Monday, November 30, 2009

Those Perilous Jacket Pockets

Ideally when the seasons change we wash and neatly fold the clothing no longer needed and exchange them for the new season. Or, as happens in our house, space needs to be made in closets and drawers so the outgoing seasonal clothes get shoved into boxes and bins and stored in the garage until next year. This means that every year when the winter jackets are hauled out going through the pockets is an adventure: the lipstick you've been looking six months to find, sticky cough drops you weigh the likelihood of poisonous or palatable.

A few years back we made an emergency trip to Minnesota for my other grandmother's funeral. Really cold weather had not yet descended upon us, so I grabbed my warmest coat to throw in my suitcase. During our stay in the windy subarctic suburbs of the Twin Cities, I was wholly unprepared for the runny nose and teary eyes that biting cold brings. At one point I dug into my jacket pockets to find the least crusty wad of tissue. I discreetly walked to the side in order to give my nose a good clearing. Wouldn't you just know that not only did I blow, but I cleaned my nose, if you get my drift.

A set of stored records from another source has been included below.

Relaxed crystal structures

DyAgSb2 (P4/nmm), relaxed in PBE:
{"group": "P4/nmm", "origin": 2, "cell": {"a": 4.341, "c": 10.433}, "sites": [["Dy", "2c", 0.25, 0.25, 0.2636], ["Ag", "2a", 0.75, 0.25, 0], ["Sb", "2b", 0.75, 0.25, 0.5], ["Sb", "2c", 0.25, 0.25, 0.8149]]}

DyIrSb (Pnma), relaxed in PBE:
{"group": "Pnma", "cell": {"a": 7.177, "b": 4.508, "c": 7.953}, "sites": [["Dy", "4c", 0.0105, 0.25, 0.6922], ["Ir", "4c", 0.2909, 0.25, 0.4114], ["Sb", "4c", 0.1783, 0.25, 0.0888]]}

DyPd2Sb (P63/mmc), relaxed in PBE:
{"group": "P6_3/mmc", "cell": {"a": 4.567, "c": 9.082}, "sites": [["Dy", "2c", "1/3", "2/3", 0.25], ["Sb", "2a", 0, 0, 0], ["Pd", "4f", "1/3", "2/3", 0.5896]]}

DyPt2Sb (P63/mmc), relaxed in PBE:
{"group": "P6_3/mmc", "cell": {"a": 4.579, "c": 9.107}, "sites": [["Dy", "2c", "1/3", "2/3", 0.25], ["Sb", "2a", 0, 0, 0], ["Pt", "4f", "1/3", "2/3", 0.5917]]}

Dy4Ir7Sb6 (Im-3m), relaxed in PBE:
{"group": "Im-3m", "cell": {"a": 8.792}, "sites": [["Dy", "8c", 0.25, 0.25, 0.25], ["Ir", "2a", 0, 0, 0], ["Ir", "12d", 0.25, 0, 0.5], ["Sb", "12e", 0.3163, 0, 0]]}

Dy3Pt8Sb4 (P-43m), relaxed in PBE:
{"group": "P-43m", "cell": {"a": 6.696}, "sites": [["Dy", "3c", 0, 0.5, 0.5], ["Sb", "3d", 0.5, 0, 0], ["Sb", "1b", 0.5, 0.5, 0.5], ["Pt", "4e", 0.168, 0.168, 0.168], ["Pt", "4e", 0.7387, 0.7387, 0.7387]]}

DyPt2Sb (Pnma), relaxed in PBE:
{"group": "Pnma", "cell": {"a": 7.788, "b": 7.162, "c": 5.98}, "sites": [["Dy", "4c", 0.0331, 0.25, 0.1566], ["Pt", "8d", 0.2164, 0.0452, 0.5611], ["Sb", "4c", 0.4079, 0.25, 0.8471]]}

DyIrSb (P-62m), relaxed in PBE:
{"group": "P-62m", "cell": {"a": 7.443, "c": 4.009}, "sites": [["Dy", "3g", 0.6004, 0, 0.5], ["Sb", "3f", 0.2655, 0, 0], ["Ir", "2c", "1/3", "2/3", 0], ["Ir", "1b", 0, 0, 0.5]]}

Dy5Ir6Sb6 (Im-3m), relaxed in PBE:
{"group": "Im-3m", "cell": {"a": 8.951}, "sites": [["Dy", "8c", 0.25, 0.25, 0.25], ["Dy", "2a", 0, 0, 0], ["Ir", "12d", 0.25, 0, 0.5], ["Sb", "12e", 0.3259, 0, 0]]}

DyIr2Sb (P63/mmc), relaxed in PBE:
{"group": "P6_3/mmc", "cell": {"a": 4.482, "c": 9.051}, "sites": [["Dy", "2c", "1/3", "2/3", 0.25], ["Sb", "2a", 0, 0, 0], ["Ir", "4f", "1/3", "2/3", 0.5927]]}

Dy3Ir3Sb2 (Cmcm), relaxed in PBE:
{"group": "Cmcm", "cell": {"a": 4.466, "b": 10.867, "c": 14.276}, "sites": [["Dy", "8f", 0, 0.4307, 0.1105], ["Dy", "4c", 0, 0.1457, 0.25], ["Sb", "8f", 0, 0.7277, 0.0972], ["Ir", "8f", 0, 0.108, 0.0473], ["Ir", "4c", 0, 0.8819, 0.25]]}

This was all fine and good until about 45 seconds after I stuffed my tissue back in my pocket. What the hell was that smell? And why the fuck was my nose starting to burn? I pulled the wad back out of my pocket only to find that my "tissue" was actually a dryer sheet. I had blown my nose and scoured my sinus cavity with a dryer sheet. Now, there are many household items that can be repurposed, but this is not one of them. I spent the next six hours mouth breathing because the remaining scent in my nasal passages was so strong I believe I may have chemically burned my nose hairs off. It gave me a phenomenal headache to boot.

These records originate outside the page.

Relaxed point defects in Zr4AlC3 (P63/mmc)

Each is one defect in a periodic cell, named by the atoms that it adds and removes. Nearby atoms may have rearranged, and its site needn't be the most stable one. Unless it was free, the lattice is the bulk crystal's, which may come from another functional.

Au in place of one Al atom (Al13AuC42Zr56, net moment 0.8 μB), relaxed in r2SCAN:
112
Lattice="-8.3513 -2.893 0 6.681 -5.7859 0 0 0 25.3003" pbc="T T T"
C -1.668 -8.675 0.011
C -3.338 -5.789 0.011
C -0.004 -5.786 0.011
C 3.34 -5.785 0.005
C -5.011 -2.894 0.005
C -1.669 -2.893 0.005
C 1.67 -2.893 0.008
Zr -1.67 -6.75 1.345
Zr 1.666 -6.749 1.318
Zr -6.683 -3.853 1.316
Zr -3.339 -3.862 1.318
Zr -0.003 -3.861 1.316
Zr 3.345 -3.858 1.316
Zr -1.667 -0.961 1.318
C -0.011 -7.704 2.823
C -4.993 -4.829 2.778
C -1.674 -4.836 2.823
C 1.654 -4.833 2.778
C 5.025 -4.817 2.823
C -3.341 -1.929 2.76
C -0.002 -1.909 2.778
Zr 3.331 -5.797 3.937
Zr -4.996 -2.895 3.937
Zr -1.675 -2.879 3.937
Zr 1.67 -2.893 3.915
Zr -3.356 -5.783 4.002
Zr 0.01 -5.774 4.002
Zr 0.005 -0.015 4.002
Au -1.67 -6.75 6.325
Al 1.847 -6.834 6.325
Al -6.365 -4.06 6.325
Al 3.007 -4.029 6.325
Al -3.356 -3.662 6.325
Al 0.018 -3.482 6.325
Al -1.831 -1.076 6.325
Zr -3.356 -5.783 8.648
Zr 0.01 -5.774 8.648
Zr 0.005 -0.015 8.648
Zr 3.331 -5.797 8.713
Zr -4.996 -2.895 8.713
Zr -1.675 -2.879 8.713
Zr 1.67 -2.893 8.735
C -0.011 -7.704 9.827
C -1.674 -4.836 9.827
C 5.025 -4.817 9.827
C -4.993 -4.829 9.872
C 1.654 -4.833 9.872
C -3.341 -1.929 9.89
C -0.002 -1.909 9.872
Zr -1.67 -6.75 11.305
Zr 1.666 -6.749 11.332
Zr -6.683 -3.853 11.334
Zr -3.339 -3.862 11.332
Zr -0.003 -3.861 11.334
Zr 3.345 -3.858 11.334
Zr -1.667 -0.961 11.332
C -1.668 -8.675 12.639
C -3.338 -5.789 12.639
C -0.004 -5.786 12.639
C 3.34 -5.785 12.645
C -5.011 -2.894 12.645
C -1.669 -2.893 12.645
C 1.67 -2.893 12.642
Zr -0.001 -7.713 13.954
Zr -5.011 -4.822 13.958
Zr -1.671 -4.823 13.954
Zr 1.669 -4.821 13.958
Zr 5.013 -4.822 13.954
Zr -3.341 -1.929 13.958
Zr 0.001 -1.928 13.958
C -1.67 -6.75 15.424
C 1.671 -6.75 15.428
C -6.682 -3.858 15.429
C -3.341 -3.857 15.428
C 0.001 -3.858 15.429
C 3.34 -3.856 15.429
C -1.671 -0.965 15.428
Zr -3.34 -5.786 16.593
Zr -0.001 -5.786 16.593
Zr 3.341 -5.786 16.596
Zr -5.011 -2.893 16.596
Zr -1.67 -2.894 16.596
Zr 1.67 -2.893 16.596
Zr 0 0.001 16.593
Al -0.008 -7.712 18.975
Al -5.002 -4.823 18.975
Al -1.669 -4.83 18.975
Al 1.665 -4.828 18.975
Al 5.017 -4.816 18.975
Al -3.341 -1.929 18.975
Al -0.003 -1.92 18.975
Zr -3.34 -5.786 21.358
Zr -0.001 -5.786 21.358
Zr 3.341 -5.786 21.355
Zr -5.011 -2.893 21.355
Zr -1.67 -2.894 21.355
Zr 1.67 -2.893 21.354
Zr 0 0.001 21.358
C -1.67 -6.75 22.526
C 1.671 -6.75 22.523
C -6.682 -3.858 22.522
C -3.341 -3.857 22.523
C 0.001 -3.858 22.522
C 3.34 -3.856 22.522
C -1.671 -0.965 22.523
Zr -0.001 -7.713 23.997
Zr -5.011 -4.822 23.993
Zr -1.671 -4.823 23.997
Zr 1.669 -4.821 23.993
Zr 5.013 -4.822 23.997
Zr -3.341 -1.929 23.992
Zr 0.001 -1.928 23.993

Therefore, the NATUI PSA of the day is to empty your coat pockets immediately. As in now. You will regret it if you don't. And no one likes a mouth breather no matter what the circumstance.

7 comments:

Cristin said...

Ouch.

Titanium said...

Point well taken.

Chamuca said...

I'm allergic to fabric softener and dryer sheets, so this story makes me itch all over.

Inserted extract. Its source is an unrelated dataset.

Relaxed crystal structures

CsFeO2 (Pbca), relaxed in r2SCAN+U:
{"group": "Pbca", "cell": {"a": 5.916, "b": 11.891, "c": 16.835}, "sites": [["Cs", "8c", 0.7499, 0.0066, 0.0632], ["Cs", "8c", 0.8006, 0.2565, 0.1873], ["Fe", "8c", 0.2512, 0.0041, 0.1877], ["Fe", "8c", 0.284, 0.257, 0.0623], ["O", "8c", 0.5712, 0.2732, 0.0172], ["O", "8c", 0.2025, 0.3929, 0.1108], ["O", "8c", 0.4611, 0.988, 0.2698], ["O", "8c", 0.2867, 0.1448, 0.1399]]}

Coal Miner's Granddaughter said...

Holy crap. But hey, the inside of your nose was fresh, soft, and static-free, right? RIGHT?!?

I'll shut up now.

Patois said...

I'm with CMG: at least you didn't have the static. That time of year in that part of the country just calls for all those static electricity shocks.

Thanks for the PSA. I'll keep that in mind.

A Free Man said...

I like it when you find something in your winter jacket pocket that you've been looking for all summer.

Joe @ IrrationalDad said...

Is this the point where big brother points and laughs?

I found a Hershey kiss in a coat that hadn't seen light in about 7 months. The decision to eat it was made before I had even done the math.